You seem to be able to compile with the line

constexpr static const foo* f = reinterpret_cast<foo*>(addr);

with at least some of the compilers as well (http://coliru.stacked-crooked.com/a/5af62bedecf2d75a)

---

If your compiler rejects casting in the context of constexpr as it is ill-formed (as per Barry's comment) you can define it as a regular static const variable:

template<uintptr_t addr>
class bar
{
    static const foo* f;
public:
    bar() {}
    void update() {  }
};

template<uintptr_t addr>
const foo* bar<addr>::f = reinterpret_cast<foo*>(addr);

Less ideal but solves that problem hopefully.

Answer 5

From the C++11 Standard (emphasis mine):

14.3.2 Template non-type arguments

1 A template-argument for a non-type, non-template template-parameter shall be one of:

— for a non-type template-parameter of integral or enumeration type, a converted constant expression (5.19) of the type of the template-parameter; or

— the name of a non-type template-parameter; or

— a constant expression (5.19) that designates the address of an object with static storage duration and external or internal linkage or a function with external or internal linkage, including function templates and function template-ids but excluding non-static class members, expressed (ignoring parentheses) as & id-expression, except that the & may be omitted if the name refers to a function or array and shall be omitted if the corresponding template-parameter is a reference; or

— a constant expression that evaluates to a null pointer value (4.10); or

When compiled with g++ -Wall, I get the following error:

error: ‘2148545536u’ is not a valid template argument for ‘foo*’ because it is not the address of a variable
    bar<FOO_ADDR> myFoo;        // fails with non-integral argument
                       ^ 

It seems that the compiler is able to detect that 0x80103400 is not the address of a variable, it's just a constant expression.

Answer 6

First, don't use c-style casts. It doesn't make it explicit what is does.
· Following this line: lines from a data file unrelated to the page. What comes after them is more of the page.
These calculated values have been blurred a little, so none is exact.

Our approximate r²SCAN+rVV10 with HSE06 band edges estimate of the barrier height ΦBn for rhombohedral antimony(01-15) on cubic ruthenium disulfide (100) (remark: this method failed a lab check: a barrier's change between two metals on one substrate) is 0.35 eV.
Modelling P for Si in the film (site 4, with 6 Ni as neighbours) at a contact of amorphous Ni0.50Si0.50 on Si, sample 2 with approximate HSE06 + spin-orbit coupling, one finds that the electron Schottky barrier shift ΔφBn is -0.08 eV.
Approximate HSE06 + spin-orbit coupling puts the valence band offset ΔEv (positive if lower in In0.1875Al0.375Ga0.4375P) for the junction between AlAsP (93.75% P) and In0.1875Al0.375Ga0.4375P (substrate: Al0.5625Ga0.4375P(001)) at -0.4 eV.
Estimated valence band offset (VBO, barrier for holes from 4H-SiC into Mg2Nb2O7) for amorphous Mg2Nb2O7 on 4H-SiC (remark: a learned potential made the glass) (approximate r²SCAN with hybrid band edges): about 2.49 eV.
With the approximate HSE06 functional, the metastable (0/+) level's depth below the conduction band minimum for the (C_{Si} + Na_{i}) complex in Si (remark: the host may rearrange around C_Si–Na_i(0)) works out to -0.19 eV.
Checked the approximate r2SCAN interfacial segregation energy (Si bulk reference) for substitutional C on Ge or Si sites at the Ge/Si(110) interface (areal density 1.59 × 10¹⁴ cm⁻²) and got -0.06 eV.
In the case of Zr on Hf's site next to Zr on Hf's site in HfO2 (Pca21), the (-/0) level's depth below the conduction band minimum from approximate HSE06 is about 0.83 eV.
Evaluating the mean segregation energy ΔE_seg per point defect for a Σ11(113) rhodium boundary with its compressed lattice site occupied by Si solute with approximate r²SCAN (VASP, on a learned potential's structure, coarse mesh) gives about -0.19 eV.
The segregation energy E_seg from the GaN interior for Sc substituting for Al or Ga at the AlN/GaN(0001) interface (areal density 2.85 × 10¹⁴ cm⁻²), according to approximate HSE06, is about -0.11 eV.
Note on Mo migration by the interstitial mechanism in InGaAs2 (P-4m2, ordered zinc-blende, charge +2, unpaired electrons: 2) (remark: The search reached its limit of time before it had tried every likely hop, so a lower path is likelier than usual; If the spin changes on the way, to 4 unpaired electrons, the barrier in r2SCAN could be as low as 0.62 eV; If the spin changes on the way, to 4 unpaired electrons, the barrier in HSE06 could be as low as 0.62 eV): 2D migration barrier in the (0 0 1) plane with approximate r2SCAN is 1.00 eV.
For reference, the approximate r²SCAN+rVV10 with HSE06 band edges conduction band offset ΔEc (positive if lower in GaSe) for monolayer germanium monosulfide stacked on monolayer gallium selenide is 0.38 eV.
For Zn migration by the vacancy mechanism in Cu (Fm-3m, fcc, on Cu's site, paired with a vacancy of Cu), the 3D migration barrier at the approximate r2SCAN level of theory is about 0.93 eV.
Here the pairing energy (C_{B}^{-} + O_{N}^{0} -> (C_{B}-O_{N})^{-}, positive means attraction) for the (C_{B} + O_{N}) complex in h-BN is given by approximate PBE0 as 1.9 eV.
The short answer is that the approximate r2SCAN free energy of grain boundary segregation for tungsten in titanium at 650 K is -0.15 eV.
What does approximate r2SCAN give for the minimum computed energy of the pair at 4.68 Å relative to the pair at its shortest separation (total charge +1) of the (Cl_{Se} + V_{Se}) complex in 2H-WSe2? 0.1 eV.
Based on approximate r²SCAN+rVV10 with HSE06 band edges, the valence band offset ΔEv (positive if lower in BiOCl) for BiOCl on PtTe2 (remark: unreliable, as it has next to no gap; this method failed a lab check: barrier for holes) is estimated at 3.91 eV.
Method: approximate HSE06; property: interfacial segregation energy (Si bulk reference); structure: bismuth occupying Ge or Si lattice sites at the interface of Si0.75Ge0.25 on (001)-oriented silicon (areal density 1.69 × 10¹⁴ cm⁻²) (remark: the alloy is an ordered stand-in); value: -0.1 eV.
System: the (Al_{Si} + Ge_{Si}) complex in alpha-quartz SiO2; functional: approximate HSE06; pairing energy (neutral defects, positive means attraction): about 0.30 eV.

Surrogate-model predictions

Formula	Symmetry	Case	Method	Result
zinc-blende AlAs	F-43m	B on Al's site next to interstitial C	ML-predicted HSE06	binding energy (positive if they attract) (B_Al(0) + C_i(0) → B_Al–C_i(0)) 0.92 eV
alpha-aluminum oxide	-	P_O-S_O complex	estimated HSE06	binding energy (positive if they attract) (P_O(+1) + S_O(0) → P_O–S_O(+1)) 1.37 eV
InGaZnO4	P2/m	Y on Ga's site next to a vacancy of Ga, an ordered alloy	ML-estimated HSE06	binding energy (positive if they attract) (Y_Ga(0) + v_Ga(0) → Y_Ga–v_Ga(0)) 0.7 eV
4H-silicon carbide	-	Te_C-Fe_i complex	ML-estimated HSE06	binding energy (positive if they attract) (Te_C(0) + Fe_i(0) → Te_C–Fe_i(0)) 0.47 eV
h-boron nitride	-	Mg_B-Li_i complex	ML-predicted HSE06	binding energy (positive if they attract) (Mg_B(-1) + Li_i(+1) → Mg_B–Li_i(0)) 2.32 eV
B1 magnesia	-	B_Mg-Ge_Mg complex	ML-HSE06	binding energy (positive if they attract) (between neutral defects) 1.77 eV
molybdenite (molybdenum disulphide)	P6_3/mmc, no. 194	O_S-Y_Mo complex	ML-estimated HSE06	binding energy (positive if they attract) (Fermi level at the valence band's top) 0.82 eV
monoclinic hafnia	-	Lu_Hf-Se_O complex	estimated HSE06	binding energy (positive if they attract) (between neutral defects) 1.61 eV
ordered Hf0.5Zr0.5O2	Pc, no. 7	Ca_Zr-In_Hf complex, ordered arrangement of the alloy atoms	estimated HSE06	binding energy (positive if they attract) (Fermi level at the host's own trapped hole's level) 0.81 eV
A-lanthana	-	Be_La-C_La complex	ML-estimated HSE06	binding energy (positive if they attract) (Be_La(+1) + C_La(+1) → Be_La–C_La(+2)) 1.1 eV
alpha-quartz silicon dioxide	-	K_Si-P_Si complex	surrogate HSE06	binding energy (positive if they attract) (between neutral defects) 6.57 eV
wurtzite GaN	P63mc	S on N's site next to interstitial F	estimated HSE06	binding energy (positive if they attract) (Fermi level at mid-gap) 0.67 eV
diamond cubic silicon	-	Al_Si-Zn_Si complex	ML-estimated HSE06	binding energy (positive if they attract) (Al_Si(-1) + Zn_Si(+1) → Al_Si–Zn_Si(0)) 1.16 eV
anatase (titania)	-	Sc_Ti-Na_i complex	surrogate HSE06	binding energy (positive if they attract) (Sc_Ti(0) + Na_i(+1) → Sc_Ti–Na_i(+1)) 0.04 eV
zinc-blende ZnS	-	potassium substitutional on zinc paired with an oxygen substitutional on sulfur	surrogate HSE06	binding energy (positive if they attract) (K_Zn(-1) + O_S(+1) → K_Zn–O_S(0)) 1.61 eV
bixbyite indium(III) oxide	Ia-3, no. 206	Be_In-N_O complex	surrogate HSE06	binding energy (positive if they attract) (Be_In(-1) + N_O(+3) → Be_In–N_O(+2)) 2.83 eV
monoclinic zirconium dioxide	-	Ta_Zr-C_i complex	surrogate HSE06	binding energy (positive if they attract) (Ta_Zr(+1) + C_i(+1) → Ta_Zr–C_i(+2)) -0.01 eV
rutile stannic oxide	-	P_O-Fe_i complex	estimated HSE06	binding energy (positive if they attract) (P_O(+3) + Fe_i(+2) → P_O–Fe_i(+5)) -0.93 eV
cubic Y2O3	Ia-3	Sr on Y's site next to Zr on Y's site	ML-predicted HSE06	binding energy (positive if they attract) (Sr_Y(-1) + Zr_Y(+1) → Sr_Y–Zr_Y(0)) 0.39 eV
tetragonal STO	I4/mcm, no. 140	W_Sr-Y_Sr complex	estimated HSE06	binding energy (positive if they attract) (W_Sr(0) + Y_Sr(+1) → W_Sr–Y_Sr(+1)) 0.01 eV
zinc-blende indium(III) phosphide	F-43m, no. 216	K_In-Zn_In complex	ML-estimated HSE06	binding energy (positive if they attract) (K_In(+2) + Zn_In(-1) → K_In–Zn_In(+1)) 0.85 eV
ZrSiO4	I41/amd	K on Zr's site next to a vacancy of Zr	ML-estimated HSE06	binding energy (positive if they attract) (Fermi level at mid-gap) -1.94 eV
β-gallium(III) oxide	C2/m, no. 12	Zr_Ga-Be_i complex	surrogate HSE06	binding energy (positive if they attract) (between neutral defects) 0.18 eV
zinc-blende GaAs	F-43m	F on As's site next to interstitial H	ML-HSE06	binding energy (positive if they attract) (F_As(0) + H_i(+1) → F_As–H_i(+1)) 1.96 eV
zinc-blende Si0.5Ge0.5	-	I_Ge-Sn_Ge complex, ordered arrangement of the alloy atoms	surrogate HSE06	binding energy (positive if they attract) (Fermi level at mid-gap) 0.04 eV
diamond (carbon)	-	Sn_C-Fe_i complex	ML-HSE06	binding energy (positive if they attract) (Sn_C(0) + Fe_i(+2) → Sn_C–Fe_i(+2)) 0.79 eV
diamond-cubic germanium	-	In_Ge-Si_Ge complex	ML-predicted HSE06	binding energy (positive if they attract) (In_Ge(-1) + Si_Ge(0) → In_Ge–Si_Ge(-1)) 0 eV
zinc-blende gallium antimonide	-	I_Sb-H_i complex	surrogate HSE06	binding energy (positive if they attract) (between neutral defects) 1.36 eV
The numbers that follow are not calculations or measurements: all are machine-learned estimates of what the specified method would give. Some random noise has been added.

As for a defect pair of substitutional manganese on the zirconium site and a zirconium monovacancy (MnZr–VZr) in monoclinic ZrO2 (No. 14), the pairing energy (positive if bound) for neutral pair from neutral constituents with estimated DFT-HSE06 comes out at 1.35 eV.
Applied to vanadium in an interstitial position paired with Pd in an interstitial position in alpha-quartz SiO2, estimated DFT-HSE06 gives the binding energy Eb (neutral pair from neutral constituents, isolated defects minus complex) as about 2.09 eV.
Using estimated DFT-r2SCAN, we find that the bulk-to-interface transfer energy (dopant energy at the best interface site minus that in the semiconductor) for interstitial Mn where ZrW$_2$ meets Si(110) (remark: an idealized interface) is -1.9 eV.
Checked the estimated DFT-r2SCAN dopant segregation energy for interstitial Nb where Cr (bcc) meets SiGe(110) (remark: an idealized interface) and got -2.9 eV.
Based on estimated r2SCAN+rVV10, the impurity-modified work of separation for an overlayer of Tl(0001) on PtCoO$_2$(11$\bar{2}$0) (delafossite structure) with H at 1.50 monolayer coverage at the buried interface (remark: this method has passed no lab check, and failed one on pairs that react) is estimated at 0.89 J m⁻².
The short answer is that the estimated DFT-HSE06 total cluster binding energy for a complex of one vacancy and one As and one P on adjoining lattice sites in diamond cubic Si (Fd-3m) (remark: all defects neutral) is 3.6 eV.
For a single Sn atom replacing Ge at the buried interface of ZrSi$_2$-covered Ge(001) (remark: an idealized interface), estimated DFT-r2SCAN gives the segregation energy per dopant atom as 0.05 eV.
System: the W(110)/TaN(110) (rock salt structure) boundary decorated with 0.17 ML of H (remark: this method has passed no lab check, and failed one on pairs that react); functional: estimated r2SCAN+rVV10; relaxed adhesion energy (work per area to split the interface, minimized over which surface keeps the impurity): 4.2 J m⁻².
Turning to the complex formed by Al incorporated on the Ga sublattice and the Ta interstitial in GaAs, the estimated DFT-HSE06 association energy (energy released on pairing) for neutral defects amounts to 0.71 eV.
The estimated DFT-r2SCAN result for the minimum segregation energy (interface minus semiconductor interior, at the most favourable site) of a single S interstitial placed at the Sc$_2$Sb-on-SiGe(001) interface (remark: an idealized interface) is -5.0 eV.
Estimated DFT-HSE06 puts the pair binding energy for neutral pair from neutral constituents (positive means attraction) for the Cu_i–Ru_i pair in gallium phosphide at about 0.3 eV.
The estimated DFT-HSE06 capture energy (drop in energy on adding one neutral interstitial to the neutral cluster) for diamond-cubic Ge (Fd-3m, cubic) containing an interstitial Cu atom attached to the dopant-decorated vacancy In4V is about 1.41 eV.
If estimated DFT-HSE06 is used for a pair made of Bi at the O position and interstitial Li in wurtzite BeO (No. 186), the resulting pair binding energy (isolated defects minus complex) for neutral pair from neutral constituents is 3.41 eV.
Result for the interface between Ni(001) and RuO$_2$(110) (rutile structure) containing Si at a dose of 3.8e14 cm^-2 (remark: this method has passed no lab check, and failed one on pairs that react), estimated r2SCAN+rVV10 level, relaxed work of separation (cost per unit area of detaching the film, with the impurity on the more favourable face): 2.7 J m⁻².
The estimated r2SCAN+rVV10 data give the relaxed work of adhesion for a film of Bi(0001) on Al-terminated V$_2$AlC(0001) (211 MAX structure) with Cl impurities at 8.7e14 cm⁻² at the interface (remark: this method has passed no lab check, and failed one on pairs that react) as about 0.30 J m⁻².
Estimated DFT-HSE06 binding energy (positive if they attract) (between neutral defects) for a pair made of As at the Hf position and an interstitial Ru atom (As$_{\mathrm{Hf}}$–Ru$_{\mathrm{i}}$) in m-hafnia: 2.0 eV.
This section concerns a nearest-neighbor Bi_O–Cl_O pair in α-SnO, whose E_bind for neutral pair from neutral constituents (positive = bound) in estimated DFT-HSE06 is 0.40 eV.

Second, you will realize that in order to cast an arbitrary number into a pointer, you need to use reinterpret_cast. This sort of cast is not allowed in constexpr expressions.

Since template parameters are only possible with constant expressions, an arbitrary number as a pointer is not possible.

The case where 0 is possible is because 0 is convertible to nullptr, which is constant expression.